In Memory of MARGERY WILSON (1896-1986)

In 1895 Leon Gaumont founded the Gaumont Company and employed his secretary Alice Guy, as his first director. It was from this time that the motion picture industry embraced the concept of women as film makers. For the remainder of the silent years more than thirty women directors worked in the American Film Industry: This is their story.

000:41 THE SILENT FEMINISTS - America’s First Women Directors.

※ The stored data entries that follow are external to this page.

{"compound": "Rb2Cu2TeSe", "space_group": "Amm2", "method": "DFT-r2SCAN", "remark": "doubtful", "hole mass (harmonic mean over directions) [m_e]": 0.564}
{"compound": "InCsCl₂", "space_group": "C2/c, no. 15", "method": "DFT-PBEsol", "hole mass (harmonic mean over directions) [m_e]": 0.984}
{"compound": "Sr₃CaS₄", "space_group": "P4/mmm, no. 123", "method": "GLLB-SC", "hole mass (harmonic mean over directions) [m_e]": 0.664}
{"compound": "MgBa₃O₄", "space_group": "Pm3̄m, no. 221", "method": "DFT-r2SCAN", "hole mass (harmonic mean over directions) [m_e]": 0.874}
{"compound": "Na₂K₂SeTe", "space_group": "P4mm, no. 99", "method": "DFT-r2SCAN", "remark": "doubtful", "hole mass (harmonic mean over directions) [m_e]": 0.878}
{"compound": "BeBa₃N₂O", "space_group": "P4/mmm, no. 123", "method": "DFT-r2SCAN", "hole mass (harmonic mean over directions) [m_e]": 0.897}
{"compound": "In₂ScN₃", "space_group": "P3m1, no. 156", "method": "MGGAC", "remark": "doubtful", "hole mass (harmonic mean over directions) [m_e]": 0.767}
{"compound": "KBiSSe", "space_group": "R3m", "method": "mTASK", "remark": "doubtful", "hole mass (harmonic mean over directions) [m_e]": 1.854}
{"compound": "ZnSiN2", "space_group": "I-42d", "method": "DFT-r2SCAN", "hole mass (harmonic mean over directions) [m_e]": 1.181}
{"compound": "HfAuAl", "space_group": "F-43m", "method": "DFT (LDA)", "hole mass (harmonic mean over directions) [m_e]": 0.256, "shear modulus (Hill average) [GPa]": 65.98, "Young's modulus (Hill average) [GPa]": 171.8, "elastic constant C11 [GPa]": 213.3, "elastic constant C12 [GPa]": 109.8}
{"compound": "CdPb₄Te₅", "space_group": "I4/m, no. 87", "method": "BLYP", "remark": "doubtful: the gap is so narrow that the bands may be inverted", "hole mass (harmonic mean over directions) [m_e]": 0.270}
{"compound": "PbB₂Se₂S₂", "space_group": "C2, no. 5", "method": "DFT-r2SCAN", "remark": "doubtful", "hole mass (harmonic mean over directions) [m_e]": 0.561}
{"compound": "Pb4SnSSe4", "space_group": "R3m", "method": "DFT-HSE06", "remark": "doubtful", "hole mass (harmonic mean over directions) [m_e]": 0.114}
{"compound": "ScGaCu₂Te₄", "space_group": "I4̄, no. 82", "method": "DFT (LDA)", "remark": "doubtful", "hole mass (harmonic mean over directions) [m_e]": 1.108}
{"compound": "Zn4SiGeO8", "space_group": "F-43m", "method": "DFT-r2SCAN", "hole mass (harmonic mean over directions) [m_e]": 1.201, "highest zone-centre vibration of the computed cell [cm⁻¹]": 797.4, "energy of mixing from Zn2GeO4 and Zn2SiO4 in the Fd-3m structure [meV/atom]": 3.535}
{"compound": "BaLa2TiO6", "space_group": "C2/m", "method": "DFT-PBEsol", "hole mass (harmonic mean over directions) [m_e]": 1.740}
{"compound": "Zn₂HgCdS₄", "space_group": "R3m, no. 160", "method": "rev-vdW-DF2", "hole mass (harmonic mean over directions) [m_e]": 0.279}
{"compound": "Sn2Pb2S2TeSe", "space_group": "Pm", "method": "rVV10", "hole mass (harmonic mean over directions) [m_e]": 0.356, "shear modulus (Hill average) [GPa]": 14.09, "Young's modulus (Hill average) [GPa]": 36.18, "Poisson's ratio (Hill average)": 0.284}
{"compound": "VGaO₄", "space_group": "F4̄3m, no. 216", "method": "rMGGAC", "remark": "doubtful: the run may have ended in a false, metastable or unconverged electronic or spin state", "hole mass (harmonic mean over directions) [m_e]": 2.948}
{"compound": "AlZnScO₄", "space_group": "R3m, no. 160", "method": "mTASK", "remark": "doubtful", "hole mass (harmonic mean over directions) [m_e]": 1.869}
{"compound": "KGe₂H₃O₅", "space_group": "P1, no. 1", "method": "DFT-HSE06", "remark": "doubtful", "hole mass (harmonic mean over directions) [m_e]": 2.676}
{"compound": "Al₄Ga₂P₃Sb₃", "space_group": "P4̄m2, no. 115", "method": "DFT-r2SCAN", "hole mass (harmonic mean over directions) [m_e]": 0.222}
{"compound": "SnZnO₃", "space_group": "C2/m, no. 12", "method": "DFT (LDA)", "remark": "doubtful", "hole mass (harmonic mean over directions) [m_e]": 2.788}
{"compound": "BaSr3Ca2O6", "space_group": "C2/m", "method": "DFT-r2SCAN", "remark": "doubtful", "hole mass (harmonic mean over directions) [m_e]": 0.859}
{"compound": "AuNa₄IBrCl", "space_group": "P2/m, no. 10", "method": "rMS-RPBEl", "remark": "doubtful", "hole mass (harmonic mean over directions) [m_e]": 0.889}
{"compound": "Pt₂Ti₂GeSi", "space_group": "R3m, no. 160", "method": "AM05", "hole mass (harmonic mean over directions) [m_e]": 0.702}
{"compound": "Ti₂Sr₂Ba₂Te₃Se₅", "space_group": "P1, no. 1", "method": "DFT-PBEsol", "remark": "doubtful", "hole mass (harmonic mean over directions) [m_e]": 0.859}
{"compound": "SnSi₇C₈", "space_group": "P4̄m2, no. 115", "method": "optB88-vdW", "remark": "doubtful", "hole mass (harmonic mean over directions) [m_e]": 0.866}
{"compound": "GaCuSeS", "space_group": "Cc, no. 9", "method": "DFT (LDA)", "hole mass (harmonic mean over directions) [m_e]": 0.223, "shear modulus (Hill average) [GPa]": 36.06, "Young's modulus (Hill average) [GPa]": 95.14, "highest zone-centre vibration of the computed cell [cm⁻¹]": 355.5, "energy of mixing from CuGaSe2 and CuGaS2 in the I-42d structure [meV/atom]": 3.403, "Poisson's ratio (Hill average)": 0.319}
{"compound": "InSbS4", "space_group": "P2/m", "method": "DFT (LDA)", "remark": "doubtful: the gap is so narrow that the bands may be inverted", "hole mass (harmonic mean over directions) [m_e]": 0.743}
{"compound": "In₄Ca₂SO₇", "space_group": "R3m, no. 160", "method": "DFT-r2SCAN", "hole mass (harmonic mean over directions) [m_e]": 0.975, "highest zone-centre vibration of the computed cell [cm⁻¹]": 571.7, "energy of mixing from CaIn2O4 and CaIn2S4 in the Fd-3m structure [meV/atom]": 47.28}
{"compound": "Sc₂AsPS₈", "space_group": "P1, no. 1", "method": "r²SCAN+D3(BJ)", "hole mass (harmonic mean over directions) [m_e]": 1.414, "highest zone-centre vibration of the computed cell [cm⁻¹]": 597.3, "energy of mixing from ScPS4 and ScAsS4 in the P-1 structure [meV/atom]": 2.368}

By the beginning of the 20th century, women began abandoning their traditional place in the home to become secretaries, telephone operators, teachers and even factory workers. Alice Guy’s daughter speaks of her mother’s involvement in the film industry. For Alice Guy, directing ‘La Fee Aux Choux 1896’ was followed by over 400 films by 1908. This was an astonishing number for any director of that period. Most were distributed throughout the world and included over 100 sound subjects.
Daughter Simone Blache, claims that her mother was extremely French and could not speak a word of English when she settled in America. Alice Guy Blache, later founded the Solax Company with her husband Herbert Blache, directing or supervising more than 300 films on every conceivable subject including fairy tales, melo-dramas and comedy.

Her ambitious husband Herbert Blache always tried to promote himself over his wife and in 1920 her career as a director ended. Alice Guy Blache returned to France with her daughter Simone but in later years returned to New Jersey where she died in 1968.
Alice Guy paved the way for many other women in the film industry.